### TASK INSTRUCTIONS
Within the data that follows, set down exactly the lines from the one containing "constant a 4.631" through the one containing "in the (110)", both ends included.

### RECORDS FOR THE EXERCISE

______

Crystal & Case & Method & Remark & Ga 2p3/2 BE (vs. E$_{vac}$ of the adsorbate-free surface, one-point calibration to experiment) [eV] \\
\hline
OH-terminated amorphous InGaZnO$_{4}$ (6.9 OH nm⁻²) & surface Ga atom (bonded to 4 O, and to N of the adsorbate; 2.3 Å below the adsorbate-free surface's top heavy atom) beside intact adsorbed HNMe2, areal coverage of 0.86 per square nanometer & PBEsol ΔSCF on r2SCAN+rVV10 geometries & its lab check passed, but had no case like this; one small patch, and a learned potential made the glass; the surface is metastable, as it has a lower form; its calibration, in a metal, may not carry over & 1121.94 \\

______

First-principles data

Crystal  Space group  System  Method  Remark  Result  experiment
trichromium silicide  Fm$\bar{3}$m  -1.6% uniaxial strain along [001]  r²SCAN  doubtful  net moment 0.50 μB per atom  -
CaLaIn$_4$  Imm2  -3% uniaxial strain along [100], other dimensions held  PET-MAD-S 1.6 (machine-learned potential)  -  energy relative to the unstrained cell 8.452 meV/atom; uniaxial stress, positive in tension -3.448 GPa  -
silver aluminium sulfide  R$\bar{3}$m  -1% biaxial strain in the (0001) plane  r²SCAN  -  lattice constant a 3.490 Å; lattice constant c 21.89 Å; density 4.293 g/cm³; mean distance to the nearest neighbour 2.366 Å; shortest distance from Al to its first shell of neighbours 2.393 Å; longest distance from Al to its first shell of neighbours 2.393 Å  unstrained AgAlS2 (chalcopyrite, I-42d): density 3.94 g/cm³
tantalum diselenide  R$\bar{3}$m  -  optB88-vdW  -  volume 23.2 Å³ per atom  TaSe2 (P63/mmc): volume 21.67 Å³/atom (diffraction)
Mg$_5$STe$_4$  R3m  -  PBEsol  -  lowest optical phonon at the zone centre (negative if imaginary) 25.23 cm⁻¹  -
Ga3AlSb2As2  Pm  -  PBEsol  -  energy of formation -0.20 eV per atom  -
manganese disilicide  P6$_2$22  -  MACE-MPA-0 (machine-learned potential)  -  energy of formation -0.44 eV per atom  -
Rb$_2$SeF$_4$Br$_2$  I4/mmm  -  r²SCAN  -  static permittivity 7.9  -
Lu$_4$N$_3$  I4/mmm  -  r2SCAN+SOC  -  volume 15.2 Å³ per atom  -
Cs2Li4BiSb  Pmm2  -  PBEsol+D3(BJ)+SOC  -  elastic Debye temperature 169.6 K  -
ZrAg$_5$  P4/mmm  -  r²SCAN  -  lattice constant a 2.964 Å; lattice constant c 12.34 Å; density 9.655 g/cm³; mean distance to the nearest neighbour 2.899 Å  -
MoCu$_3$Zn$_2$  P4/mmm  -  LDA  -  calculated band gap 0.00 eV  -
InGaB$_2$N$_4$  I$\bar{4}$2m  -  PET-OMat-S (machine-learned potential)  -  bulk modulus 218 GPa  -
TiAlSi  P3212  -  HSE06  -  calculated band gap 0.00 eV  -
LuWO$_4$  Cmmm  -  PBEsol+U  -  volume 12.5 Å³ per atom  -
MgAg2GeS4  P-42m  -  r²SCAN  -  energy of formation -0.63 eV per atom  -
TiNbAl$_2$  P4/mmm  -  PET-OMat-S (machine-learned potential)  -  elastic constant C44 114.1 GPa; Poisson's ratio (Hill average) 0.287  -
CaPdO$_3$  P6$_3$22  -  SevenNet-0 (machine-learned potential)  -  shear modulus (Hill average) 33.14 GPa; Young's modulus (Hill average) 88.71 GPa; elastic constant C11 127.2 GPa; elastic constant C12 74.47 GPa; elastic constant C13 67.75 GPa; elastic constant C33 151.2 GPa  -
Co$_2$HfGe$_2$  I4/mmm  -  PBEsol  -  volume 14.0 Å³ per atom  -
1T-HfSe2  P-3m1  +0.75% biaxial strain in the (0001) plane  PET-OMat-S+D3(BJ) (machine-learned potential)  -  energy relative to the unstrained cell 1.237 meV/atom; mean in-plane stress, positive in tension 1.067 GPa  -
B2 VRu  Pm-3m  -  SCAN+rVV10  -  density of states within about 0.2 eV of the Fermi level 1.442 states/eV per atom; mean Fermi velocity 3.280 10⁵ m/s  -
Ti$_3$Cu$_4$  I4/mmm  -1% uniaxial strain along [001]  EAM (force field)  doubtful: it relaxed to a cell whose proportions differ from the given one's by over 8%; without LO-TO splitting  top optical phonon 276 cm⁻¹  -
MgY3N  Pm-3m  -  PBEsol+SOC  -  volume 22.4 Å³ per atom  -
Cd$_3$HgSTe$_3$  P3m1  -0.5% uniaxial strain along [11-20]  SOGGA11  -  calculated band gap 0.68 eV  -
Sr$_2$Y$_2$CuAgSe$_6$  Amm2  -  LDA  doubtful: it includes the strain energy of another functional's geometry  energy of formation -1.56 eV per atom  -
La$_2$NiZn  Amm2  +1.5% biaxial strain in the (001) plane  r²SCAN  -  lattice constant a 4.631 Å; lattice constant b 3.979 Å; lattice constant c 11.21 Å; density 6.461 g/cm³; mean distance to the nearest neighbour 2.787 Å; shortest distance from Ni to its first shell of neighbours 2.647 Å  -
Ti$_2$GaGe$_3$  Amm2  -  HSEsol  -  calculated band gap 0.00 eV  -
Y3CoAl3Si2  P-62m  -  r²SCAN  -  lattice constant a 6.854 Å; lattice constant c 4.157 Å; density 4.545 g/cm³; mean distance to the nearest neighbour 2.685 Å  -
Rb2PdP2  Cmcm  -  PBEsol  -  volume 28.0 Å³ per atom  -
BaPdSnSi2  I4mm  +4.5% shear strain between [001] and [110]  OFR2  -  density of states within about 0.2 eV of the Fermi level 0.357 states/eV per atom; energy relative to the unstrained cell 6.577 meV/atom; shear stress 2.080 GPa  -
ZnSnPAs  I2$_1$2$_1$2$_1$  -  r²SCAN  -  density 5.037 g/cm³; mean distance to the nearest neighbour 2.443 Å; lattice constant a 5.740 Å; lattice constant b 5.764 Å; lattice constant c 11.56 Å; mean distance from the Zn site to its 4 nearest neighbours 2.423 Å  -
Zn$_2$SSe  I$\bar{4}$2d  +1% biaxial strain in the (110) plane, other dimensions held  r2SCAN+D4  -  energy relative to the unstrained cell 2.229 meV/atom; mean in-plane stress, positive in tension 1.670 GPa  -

______

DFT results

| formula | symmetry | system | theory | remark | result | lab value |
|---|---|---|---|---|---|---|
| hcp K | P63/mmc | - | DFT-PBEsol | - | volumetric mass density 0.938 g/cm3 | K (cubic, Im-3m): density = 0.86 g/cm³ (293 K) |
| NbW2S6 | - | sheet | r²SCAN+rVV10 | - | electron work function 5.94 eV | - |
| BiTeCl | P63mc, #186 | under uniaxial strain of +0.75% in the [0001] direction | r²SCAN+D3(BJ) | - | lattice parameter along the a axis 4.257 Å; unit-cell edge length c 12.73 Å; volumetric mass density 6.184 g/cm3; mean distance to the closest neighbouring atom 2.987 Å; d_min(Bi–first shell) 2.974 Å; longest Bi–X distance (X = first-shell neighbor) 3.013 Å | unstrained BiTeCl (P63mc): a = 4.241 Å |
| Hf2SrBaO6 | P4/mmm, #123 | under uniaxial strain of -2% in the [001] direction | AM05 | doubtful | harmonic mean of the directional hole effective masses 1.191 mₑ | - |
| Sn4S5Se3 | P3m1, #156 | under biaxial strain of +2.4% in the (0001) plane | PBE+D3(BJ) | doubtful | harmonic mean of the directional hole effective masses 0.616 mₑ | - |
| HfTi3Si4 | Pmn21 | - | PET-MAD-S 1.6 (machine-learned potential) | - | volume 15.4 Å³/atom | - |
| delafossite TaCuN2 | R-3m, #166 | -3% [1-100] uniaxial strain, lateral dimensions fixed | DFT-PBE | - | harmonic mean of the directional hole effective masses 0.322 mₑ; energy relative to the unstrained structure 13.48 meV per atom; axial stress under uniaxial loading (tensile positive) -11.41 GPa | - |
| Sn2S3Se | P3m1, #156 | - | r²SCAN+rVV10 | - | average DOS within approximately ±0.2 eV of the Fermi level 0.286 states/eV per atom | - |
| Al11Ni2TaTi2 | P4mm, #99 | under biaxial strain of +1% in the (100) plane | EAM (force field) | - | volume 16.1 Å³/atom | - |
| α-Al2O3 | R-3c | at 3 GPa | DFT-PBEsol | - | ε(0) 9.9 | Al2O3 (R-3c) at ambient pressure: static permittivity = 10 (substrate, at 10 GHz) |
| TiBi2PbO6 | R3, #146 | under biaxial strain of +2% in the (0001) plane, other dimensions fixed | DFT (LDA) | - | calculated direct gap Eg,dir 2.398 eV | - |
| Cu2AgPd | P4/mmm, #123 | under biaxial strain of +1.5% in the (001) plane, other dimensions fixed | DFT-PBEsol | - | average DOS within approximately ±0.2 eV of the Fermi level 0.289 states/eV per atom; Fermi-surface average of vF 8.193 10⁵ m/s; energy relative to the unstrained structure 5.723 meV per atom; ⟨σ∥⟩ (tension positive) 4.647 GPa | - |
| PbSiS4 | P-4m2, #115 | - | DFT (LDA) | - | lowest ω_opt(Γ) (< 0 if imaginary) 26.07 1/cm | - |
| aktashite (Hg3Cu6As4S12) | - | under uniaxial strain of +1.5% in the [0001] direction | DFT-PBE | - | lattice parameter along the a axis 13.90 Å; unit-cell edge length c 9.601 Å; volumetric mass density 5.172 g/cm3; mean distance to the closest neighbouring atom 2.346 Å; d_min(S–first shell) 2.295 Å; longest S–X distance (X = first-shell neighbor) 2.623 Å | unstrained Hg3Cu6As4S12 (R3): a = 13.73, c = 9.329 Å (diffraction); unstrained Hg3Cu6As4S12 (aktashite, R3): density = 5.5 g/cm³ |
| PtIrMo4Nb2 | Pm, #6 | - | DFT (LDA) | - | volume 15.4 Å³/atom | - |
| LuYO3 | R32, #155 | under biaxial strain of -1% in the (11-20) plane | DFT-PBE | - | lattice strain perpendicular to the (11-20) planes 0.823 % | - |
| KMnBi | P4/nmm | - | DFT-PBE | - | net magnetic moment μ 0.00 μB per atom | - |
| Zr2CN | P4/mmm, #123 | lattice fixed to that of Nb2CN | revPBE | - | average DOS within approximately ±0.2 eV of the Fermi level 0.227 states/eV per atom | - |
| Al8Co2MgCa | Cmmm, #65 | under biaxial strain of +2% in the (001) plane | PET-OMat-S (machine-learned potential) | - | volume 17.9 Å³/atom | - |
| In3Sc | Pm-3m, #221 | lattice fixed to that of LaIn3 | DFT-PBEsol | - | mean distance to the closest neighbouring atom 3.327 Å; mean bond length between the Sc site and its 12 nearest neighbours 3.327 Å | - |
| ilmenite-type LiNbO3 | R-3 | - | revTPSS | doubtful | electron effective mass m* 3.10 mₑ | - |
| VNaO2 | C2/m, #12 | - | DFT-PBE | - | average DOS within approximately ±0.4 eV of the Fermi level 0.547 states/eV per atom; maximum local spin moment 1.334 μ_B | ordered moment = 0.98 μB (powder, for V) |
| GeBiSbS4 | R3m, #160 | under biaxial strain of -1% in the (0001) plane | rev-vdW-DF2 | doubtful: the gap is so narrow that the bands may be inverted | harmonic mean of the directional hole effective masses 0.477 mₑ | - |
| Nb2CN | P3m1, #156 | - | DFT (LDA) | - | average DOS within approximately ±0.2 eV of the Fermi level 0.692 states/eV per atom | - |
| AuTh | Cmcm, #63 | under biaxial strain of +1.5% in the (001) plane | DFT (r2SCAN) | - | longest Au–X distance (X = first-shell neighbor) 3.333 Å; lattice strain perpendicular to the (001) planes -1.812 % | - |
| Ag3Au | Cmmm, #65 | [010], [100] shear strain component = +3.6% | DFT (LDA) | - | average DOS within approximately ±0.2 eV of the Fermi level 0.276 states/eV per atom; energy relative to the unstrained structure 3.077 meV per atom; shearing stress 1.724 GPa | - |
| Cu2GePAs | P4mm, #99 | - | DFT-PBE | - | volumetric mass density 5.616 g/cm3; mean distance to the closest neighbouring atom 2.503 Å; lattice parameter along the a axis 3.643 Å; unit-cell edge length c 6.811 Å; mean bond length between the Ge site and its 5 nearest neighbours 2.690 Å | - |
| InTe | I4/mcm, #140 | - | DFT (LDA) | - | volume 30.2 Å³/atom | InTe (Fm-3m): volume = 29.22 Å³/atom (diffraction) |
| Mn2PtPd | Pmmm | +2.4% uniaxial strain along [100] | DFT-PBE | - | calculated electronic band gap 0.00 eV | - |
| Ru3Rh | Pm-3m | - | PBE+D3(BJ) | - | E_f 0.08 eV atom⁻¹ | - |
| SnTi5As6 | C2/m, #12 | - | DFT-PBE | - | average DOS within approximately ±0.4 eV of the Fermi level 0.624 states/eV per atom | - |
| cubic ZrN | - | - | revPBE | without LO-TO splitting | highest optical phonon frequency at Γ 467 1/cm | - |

______

### TASK OUTPUT
La$_2$NiZn  Amm2  +1.5% biaxial strain in the (001) plane  r²SCAN  -  lattice constant a 4.631 Å; lattice constant b 3.979 Å; lattice constant c 11.21 Å; density 6.461 g/cm³; mean distance to the nearest neighbour 2.787 Å; shortest distance from Ni to its first shell of neighbours 2.647 Å  -
Ti$_2$GaGe$_3$  Amm2  -  HSEsol  -  calculated band gap 0.00 eV  -
Y3CoAl3Si2  P-62m  -  r²SCAN  -  lattice constant a 6.854 Å; lattice constant c 4.157 Å; density 4.545 g/cm³; mean distance to the nearest neighbour 2.685 Å  -
Rb2PdP2  Cmcm  -  PBEsol  -  volume 28.0 Å³ per atom  -
BaPdSnSi2  I4mm  +4.5% shear strain between [001] and [110]  OFR2  -  density of states within about 0.2 eV of the Fermi level 0.357 states/eV per atom; energy relative to the unstrained cell 6.577 meV/atom; shear stress 2.080 GPa  -
ZnSnPAs  I2$_1$2$_1$2$_1$  -  r²SCAN  -  density 5.037 g/cm³; mean distance to the nearest neighbour 2.443 Å; lattice constant a 5.740 Å; lattice constant b 5.764 Å; lattice constant c 11.56 Å; mean distance from the Zn site to its 4 nearest neighbours 2.423 Å  -
Zn$_2$SSe  I$\bar{4}$2d  +1% biaxial strain in the (110) plane, other dimensions held  r2SCAN+D4  -  energy relative to the unstrained cell 2.229 meV/atom; mean in-plane stress, positive in tension 1.670 GPa  -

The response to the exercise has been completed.